Two methods have been conventionally proposed to suppress the formation of dendrite in the course of the charging/discharging. In one method charging is carried out under such moderate conditions that the negative electrode potential is maintained at more than −50 mVvs.Li+/Li and that the alkali metal (lithium) to be educed is maintained at 0.3 mAh/cm
2
. In the other method, the charging/discharging efficiency is simultaneously improved by combining the electrolysis solution and a solvent of a high dielectric constant and of a low viscosity. These approaches are based on the idea of uniformly a separation reaction of the alkali metal on the electrode surface and thus suppressing the separation of dendrite.
However, even if the above-mentioned methods are employed, it is still difficult to fabricate a nonaqueous electrolyte secondary battery which has a cyclic life of 500 cycles or more, practically required as a secondary battery, while a high energy density is maintained. This difficulty comes from the fact that minute heterogeneous reactions repeated with charging/discharging cycles and integration of dendrite lead to changes to the heterogeneous reaction on electrodes. The minute uniformity results from the formation of a passive film through the reaction between an alkali metal acting as an active substance and an electrolysis solution or from differences in internal pressure applied to the respective electrodes in the winding-type battery. Moreover, the unevenness is triggered by the formation of dendrite and a decrease in charging/discharging efficiency.
In secondary batteries, a high voltage caused in charging may induce a dangerous state such as smoking or burning. In such a case, an irreversible chemical reaction may occur inside the battery, thus remarkably reducing the battery performance. Moreover, a low voltage caused in discharging may also induce an irreversible chemical reaction inside a battery, thus remarkably reducing the battery performance. For secondary batteries, manufacturers specify the upper limit voltage and the lower limit voltage, to be obeyed by users, to maintain batteries in safe state and to suppress drastic decreases in the performance thereof.

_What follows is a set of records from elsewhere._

Simulation summary

| crystal | space group | system | theory | calculated energy band gap [eV] |
|---|---|---|---|---|
| (001)-oriented AgNiO2 surface | C2/c | t_film = 9.9 Å | PBEsol+DMFT | 0.00 |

Simulation summary

STeW, two-dimensional crystal by DFT-PBE (remark: doubtful) → electron affinity 3.85 eV
La2GeBr2, sheet, +0.8% biaxial strain in its plane by DFT-r2SCAN → electron affinity 4.14 eV
SeSn, two-dimensional crystal by HSE06@PBE → electron affinity 3.21 eV
ordered SnS₀.₅Se₀.₅, two-dimensional crystal, +1.6% in-plane uniaxial strain perpendicular to the shortest lattice vector by HSE06@PBE → electron affinity 3.22 eV
ordered MoS₁.₅Se₀.₅, two-dimensional crystal by DFT-PBEsol (remark: doubtful) → electron affinity 4.24 eV
BiSb₃Te₆, two-dimensional crystal, strained +1.5% along both in-plane axes by DFT-HSE06 → electron affinity 4.41 eV
WMo3S8, sheet by DFT-PBE → electron affinity 4.22 eV
MoS3, sheet, +0.5% biaxial strain in its plane by DFT-PBEsol → electron affinity 5.56 eV
S₃Sb₂, two-dimensional crystal by DFT-r2SCAN → electron affinity 4.06 eV
BiScSe₂Te, two-dimensional crystal by DFT-HSE06 (remark: doubtful) → electron affinity 4.06 eV
MoSeTe, sheet, +1.2% biaxial strain in its plane by DFT-PBE → electron affinity 4.03 eV
GaSe, sheet, +2% biaxial strain in its plane by DFT-PBEsol → electron affinity 4.11 eV
Bi2SeTe2, sheet by SCAN (remark: doubtful) → electron affinity 4.91 eV
BiGeSbTe₄, two-dimensional crystal, strained -2% along both in-plane axes by DFT-PBE (remark: doubtful) → electron affinity 4.01 eV
Bi2Te3, sheet by PBE+D4 → electron affinity 4.31 eV
Hf₂S₄Se₂Zr, two-dimensional crystal, uniaxial strain of +3.2% parallel to the shortest primitive vector by HSE06@PBE → electron affinity 4.61 eV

r2SCAN+U gives orthorhombic Ba2YCu2CoO7 in Pmmm a formation energy of -2.17 eV per atom.

DFT (r2SCAN) predicts that tetragonal Nb3Pd2Cu in P4/mmm has a formation energy of -0.17 eV per atom.

r2SCAN+rVV10 predicts that rhombohedral Bi2Sn3Te6 in R3m has a formation energy of -0.25 eV per atom.

DFT (r2SCAN) gives orthorhombic LaAgGaAl2 in Imm2 a formation energy of -0.52 eV per atom.

DFT (r2SCAN) predicts that Li4Y3NpSe8 in R-3m has a formation energy of -1.91 eV per atom.

r2SCAN+rVV10 predicts that tetragonal Tl4TeCl2 in I-42d has a formation energy of -0.81 eV per atom.

DFT (r2SCAN) gives tetragonal ordered LiGa0.5Al0.5S2 in I-4 a formation energy of -1.33 eV per atom.

DFT (r2SCAN) gives IrPt4Zn5 in P4/mmm a formation energy of -0.53 eV per atom.

r2SCAN+rVV10 predicts that SrRhBi in P21/c has a formation energy of -0.62 eV per atom.

DFT (r2SCAN) gives YSbO4 in P-1 a formation energy of -2.63 eV per atom.

DFT (r2SCAN) gives LuNiGa4 in Cmcm a formation energy of -0.52 eV per atom.

DFT (r2SCAN) predicts that ZrNb2Ge2 in P4/mbm has a formation energy of -0.63 eV per atom.

DFT (r2SCAN) gives ScZr3Sn2C2 in P3m1 a formation energy of -0.86 eV per atom.

DFT (r2SCAN) gives monoclinic Ba2Zn3Si4 in C2/m a formation energy of -0.34 eV per atom.

DFT (r2SCAN) predicts that orthorhombic YScNi2Al in Imm2 has a formation energy of -0.54 eV per atom.

r2SCAN+U predicts that MgMoF5 in C2/c has a formation energy of -3.18 eV per atom.

DFT (r2SCAN) predicts that cubic Mg11Ir2 in I-43m has a formation energy of -0.24 eV per atom.

DFT (r2SCAN) predicts that Hf2TaPt9 in P4/mmm has a formation energy of -0.95 eV per atom.

DFT (r2SCAN) predicts that orthorhombic ZrNbFe in Amm2 has a formation energy of -0.01 eV per atom.

r2SCAN+U gives InGaTiF6 in C2 a formation energy of -2.78 eV per atom.

r2SCAN+rVV10 gives orthorhombic FeTa4Te4 in Pbam a formation energy of -0.38 eV per atom.

DFT (r2SCAN) predicts that orthorhombic CaCu2S2 in Pnma has a formation energy of -1.06 eV per atom.

r2SCAN+U+rVV10 predicts that trigonal Tl6MnI8 in P-31m has a formation energy of -0.70 eV per atom.

r2SCAN+rVV10 gives monoclinic Ba5VN5 in C2/m a formation energy of -1.03 eV per atom.

r2SCAN+U predicts that monoclinic CrO(PO4) in Cc has a formation energy of -2.08 eV per atom.

DFT (r2SCAN) gives monoclinic Pb4ZnTiNb2O12 in Pm a formation energy of -2.21 eV per atom.

DFT (r2SCAN) gives CsCo2Se2 in I4/mmm a formation energy of -0.61 eV per atom.

r2SCAN+U gives triclinic Cs2NiPu3O12 in P-1 a formation energy of -2.26 eV per atom.

DFT (r2SCAN) gives tetragonal La2MgAu4Si3 in P-4m2 a formation energy of -0.72 eV per atom.

r2SCAN+rVV10 gives monoclinic Rb2TbDyS4 in P2/m a formation energy of -2.18 eV per atom.

DFT (r2SCAN) predicts that TiTa4Nb5 in P4/mmm has a formation energy of 0.02 eV per atom.

r2SCAN+rVV10 predicts that CdGa2I2Br2 in C2/m has a formation energy of -0.57 eV per atom.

Computed values

At the HSE06@PBE level, the ordered In₀.₅Ga₀.₅P (100) surface (Pmn2₁) (6.0 Å thick layer) shows an ionization potential (IP) of 5.7 eV.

{"compound": "CuPt-type In0.5Al0.5P (11-20)", "system": "d_slab = 4.0 Å", "method": "DFT-PBE", "average nearest-neighbour interatomic distance [Å]": 2.366, "z_max − z_min of the slab's atomic positions [Å]": 2.661, "minimum distance between any two atoms [Å]": 2.308}
{"compound": "HgPBr", "space_group": "Cm", "system": "sheet, 3L", "method": "PBE+D3(BJ)", "average nearest-neighbour interatomic distance [Å]": 2.384, "distance between the outermost atomic planes [Å]": 12.81, "avg. interlayer spacing [Å]": 5.144}
{"compound": "PtSSe", "space_group": "P3m1", "system": "sheet, 5L", "method": "rev-vdW-DF2", "average nearest-neighbour interatomic distance [Å]": 2.459, "distance between the outermost atomic planes [Å]": 22.32, "avg. interlayer spacing [Å]": 4.944}
{"compound": "WSiC2 (11-20)", "space_group": "R3m", "system": "d_slab = 7.8 Å", "method": "DFT-PBE", "average nearest-neighbour interatomic distance [Å]": 1.897, "z_max − z_min of the slab's atomic positions [Å]": 6.526, "minimum distance between any two atoms [Å]": 1.807}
Simulation summary

Mg-Y-Ag compound Mg$_{2}$YAg (Cmcm, No. 63), neutral antisite Y on the Mg sublattice, supercell size: 32 atoms by MVS → density of states within about 0.4 eV of the Fermi level 0.583 states/eV per atom
Zn-In-Al compound Zn$_{2}$InAl$_{2}$ (I4/mmm, No. 139), (100)-oriented surface, 4.0 Å thick film by BEEF-vdW → work function 4.4 eV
Calculated properties

We ran DFT-PBEsol on Zn$_{2}$Mg$_{4}$S$_{3}$Se$_{3}$ (P3m1) (on the lattice of Cd4Zn2S3Se3) and found that its lowest ω$_{opt}$(Γ) (< 0 if imaginary) is 30.90 cm^-1.

We ran optPBE-vdW on CuNi$_{2}$Co (P4/mmm) (on the lattice of CoPt2Cu) and found that its lowest ω$_{opt}$(Γ) (< 0 if imaginary) is 82.23 cm^-1.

## SnGe8C (R3m)
SCAN+rVV10 results
energy of formation: 0.3 eV per atom

## ZnSnSe2 (Pmmn)
r2SCAN+rVV10 results
energy of formation: -0.5 eV per atom

## B19 RhMo (Pmma)
RPA@r2SCAN results
energy of formation: -0.2 eV per atom

## Mg3Sc3Cu2 (P-62m)
r2SCAN results
energy of formation: -0.1 eV per atom

## SrCaTi2N4 (P4mm)
PBEsol results
energy of formation: -1.5 eV per atom

## antiperovskite CuCo3N
RPA@PBEsol results
remark: doubtful: it includes the strain energy of another functional's geometry
energy of formation: 0.1 eV per atom

## V4GeSn3 (Amm2)
MACE-MPA-0 (machine-learned potential) results
energy of formation: 0.3 eV per atom

## Ga2CuAuTeSe3 (Cm)
HSE06 results
energy of formation: -0.5 eV per atom

## Ge3N4 (I-43d)
PET-OMat-S (machine-learned potential) results
energy of formation: 0.0 eV per atom
experiment: Ge3N4 (phase not stated): formation enthalpy -15.1 kcal/mol, or -0.0935 eV/atom (298 K)

## GaAg4Y (F-43m)
optB88-vdW results
energy of formation: -0.2 eV per atom

## Al3Ru4Ge (Pmmm)
LAK results
energy of formation: -0.7 eV per atom

## Y4AsP2Se (P2/m)
AM05 results
remark: doubtful: it includes the strain energy of another functional's geometry
energy of formation: -1.7 eV per atom

## K2Ti2O5 (C2/m)
HSE06 results
remark: doubtful: it includes the strain energy of another functional's geometry
energy of formation: -2.8 eV per atom

## SrMg4O5 (C2/m)
PBEsol results
energy of formation: -2.6 eV per atom

## Cu4PdSc (F-43m)
PET-OMat-S (machine-learned potential) results
energy of formation: -0.3 eV per atom

## HfTiS4 (C2/c)
r2SCAN+rVV10 results
energy of formation: -1.7 eV per atom

## InCdRh2 (P4/mmm)
AM05 results
energy of formation: -0.3 eV per atom

## Rh2Sb (Fm-3m)
r2SCAN results
energy of formation: -0.4 eV per atom

## Zn3Sr2Ge (Pmm2)
MS-B86bl results
energy of formation: -0.3 eV per atom

## IrTi2B2 (P4/mbm)
PBEsol results
energy of formation: -1.0 eV per atom

## Hf3P4 (I-43d)
HSE06 results
remark: doubtful: it includes the strain energy of another functional's geometry
energy of formation: -1.1 eV per atom

## Ga4InPAs4 (R3m)
WC results
energy of formation: -0.3 eV per atom

## Ni2PtSi2 (P4/mbm)
PBEsol results
energy of formation: -0.6 eV per atom

## PbSnBa2O6 (R3)
TM results
energy of formation: -2.1 eV per atom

Computed values

formula	symmetry	system	theory	K<sub>0</sub> [GPa]	expt.
SiC	R-3	-	r2SCAN	141	SiC (β (cubic), F-43m): bulk modulus 224 GPa
TbBiV2W2O12	P21	-	r2SCAN+U	146	-
K3In13As10	R3m	-	r2SCAN+rVV10	46	-
YSiBr<sub>5</sub>	P2<sub>1</sub>/m, no. 11	-	r2SCAN	6	-
2H-copper gallium oxide	P6<sub>3</sub>/mmc, no. 194	-	r2SCAN+U	172	CuGaO2 (delafossite, R-3m): bulk modulus 202 GPa (powder)
BeZn<sub>3</sub>Si<sub>2</sub>O<sub>8</sub>	R3, no. 146	-	r2SCAN	145	-
Al<sub>3</sub>Cu<sub>2</sub>Ac	P6/mmm, no. 191	-	r2SCAN	92	-
Li3Zn2Sn4	P63/mmc	-	r2SCAN	46	-
Cs<sub>2</sub>N<sub>4</sub>O<sub>3</sub>	Pmc2<sub>1</sub>, no. 26	-	r2SCAN+rVV10	22	-
ZnGe8S	Imm2	-	r2SCAN	70	-
CaGa2N2	P-6m2	-	r2SCAN	133	-
Tl<sub>3</sub>Zr	I4/mmm, no. 139	-	r2SCAN+rVV10	71	-
K5MnZrNbO5F6	P-421m	-	r2SCAN+U+rVV10	81	-
AgSn2SbTe2Se2	Cmmm	-	r2SCAN+rVV10	53	-
Bi<sub>28</sub>Sn<sub>11</sub>Sr<sub>28</sub>K<sub>4</sub>	P23, no. 195	-	r2SCAN+rVV10	29	-
Ti<sub>3</sub>Cu<sub>3</sub>Li<sub>5</sub>GeO<sub>12</sub>	P-1, no. 2	-	r2SCAN+U	115	-
Nb<sub>2</sub>SiS	P-6m2, no. 187	-	PBEsol	185	-
germanium dioxide	I4/m, no. 87	spin-unpolarized	r2SCAN+U	148	GeO2 (tetragonal, P42/mnm): bulk modulus 259 GPa
TaTiGdCaO<sub>7</sub>	Imma, no. 74	-	r2SCAN	181	-
pyrite-type iron(II) fluoride	-	-	r2SCAN	113	FeF2 (P42/mnm): bulk modulus 100 GPa
Ti<sub>3</sub>O	R-3c, no. 167	-	r2SCAN	164	-
ordered PdSe<sub>0.5</sub>S<sub>1.5</sub>	P2<sub>1</sub>, no. 4	-	r2SCAN	38	-
Li16Cu5Ge5Te3	R3m	-	r2SCAN	44	-
SrSe<sub>3</sub>	P-42<sub>1</sub>m, no. 113	-	r2SCAN+rVV10	41	-
Th<sub>6</sub>ZnS<sub>4</sub>	Cmcm, no. 63	-	r2SCAN	98	-
Ba<sub>2</sub>Si<sub>3</sub>O<sub>12</sub>Te<sub>2</sub>	P2<sub>1</sub>3, no. 198	-	r2SCAN	79	-
FeMn<sub>3</sub>Ge<sub>4</sub>	R3, no. 146	-	r2SCAN	91	-
Cu2O3	Fdd2	-	r2SCAN	118	-
Ag<sub>3</sub>Ge<sub>2</sub>Si<sub>3</sub>P<sub>6</sub>	I-43m, no. 217	-	r2SCAN+rVV10	84	-
MnP-type nickel monosilicide	Pnma, no. 62	-	PBEsol	185	bulk modulus 165 GPa (powder, 300 K, synchrotron X-ray diffraction in a diamond anvil cell)
Nb6V3O11	P-3m1	-	r2SCAN	217	-
(NH4)2K10LiZn6RhF28	P1	-	r2SCAN+rVV10	60	-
ωB97X-D3(BJ) run on gaseous MoCl(CO)4⁺, singlet, cation of: tetracarbonylchloromolybdenum (remark: a ground state's spin is unsure) finished: widest C–Mo–Cl angle = 141 degrees
ωB97X-D3(BJ) run on gaseous MoCl(CO)4, name: tetracarbonylchloromolybdenum finished: widest C–Mo–Cl angle = 134 degrees
ωB97X-D3(BJ) run on gaseous MoCpCl(CO)3⁺, doublet, cation of: tricarbonylchloro(cyclopentadienyl)molybdenum finished: widest C–Mo–Cl angle = 119 degrees, minimum carbon–molybdenum–cyclopentadienyl angle = 108 degrees, widest C-Mo-Cp bond angle = 115 degrees, ∠Cl–Mo–Cp = 126 degrees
Simulation summary

| crystal | symmetry | system | functional | remark | result |
|---|---|---|---|---|---|
| *CH2C(CH2)O → *CH2C(CH)O + *H over Cu(111) | - | - | r²SCAN+rVV10//rev-vdW-DF2 | not checked against measurements | ΔEr (each adsorbed species calculated separately) 0.95 eV |
| gaseous Ga(acac) | - | name: (acetylacetonato)gallium | B2GP-PLYP-D3(BJ)//ωB97X-D3(BJ) | not checked against measurements | ionisation energy (vertical) 8.53 eV; adiabatic IE 7.85 eV; adiabatic electron affinity Eea 0.16 eV; vertical detachment energy (VDE) of the anion 0.48 eV |
| LaPt2B | P6_222 | relaxed using the r2SCAN functional | PBEsol + Boltzmann transport with a constant relaxation time | the same calculation in r2SCAN missed its lab check on Hall coefficients for a constant mean free path; a component's sign depends on the scattering that is assumed | weak-field ordinary Hall coefficient at 295 K with the magnetic field along the a axis -3.95 ×10⁻¹⁰ m³/C; ordinary part of the weak-field Hall coefficient at 295 K for H//c (RH < 0 if electron-like) -23.2 ×10⁻¹⁰ m³/C; direction-averaged ordinary low-field Hall coefficient RH at 295 K (negative for electrons) -10.4 ×10⁻¹⁰ m³/C |
| (0001) surface of graphite | - | one impact of a neutral 5 eV Ar atom, polar angle of incidence 45°, impact parameters of 1.42 Å and 0.43 Å with respect to two first-layer C atoms, surface temperature 0 K, depth counted downward from the top host atom | r²SCAN molecular dynamics | the total energy wasn't well conserved; one trajectory, not a mean | total kinetic energy of the slab atoms after 98.8 fs 1.03 eV; total kinetic energy of the slab atoms after 117 fs 0.80 eV; total kinetic energy of the slab atoms after 135.2 fs 0.82 eV; total kinetic energy of the slab atoms after 153.3 fs 1.09 eV; total kinetic energy of the slab atoms after 171.5 fs 1.38 eV; total kinetic energy of the slab atoms after 213.1 fs 1.38 eV |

DFT results

According to PBE0-D3(BJ), the gas-phase reaction Mg(nPr)Cl → MgCl + nPr has a length of the Mg-C bond to the dissociating ligand before dissociation of 2.086 Å, a total bond order to the leaving ligand (Wiberg-Mayer analysis) of 0.57, a relaxed stretching force constant of the bond being broken of 156 N/m, a sum of Bader atomic charges over the leaving ligand in the reactant of -0.72 e and a non-ZPE-corrected dissociation energy to fragments in their unrelaxed geometries of 273 kJ/mol.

Generally, a secondary battery has a tendency of both the chargeable capacity and the dischargeable capacity decreasing as charging and discharging are repeated. The capacity decrease is called cyclic deterioration, or merely, deterioration. This is a matter of the operational life of a battery. There are several kinds of definitions of the chargeable/dischargeable capacity of a secondary battery. Typically, the chargeable/dischargeable capacity is defined as the product of an output power or output current when a battery charged to the upper voltage has been discharged to the lower voltage, multiplied by a discharging time period.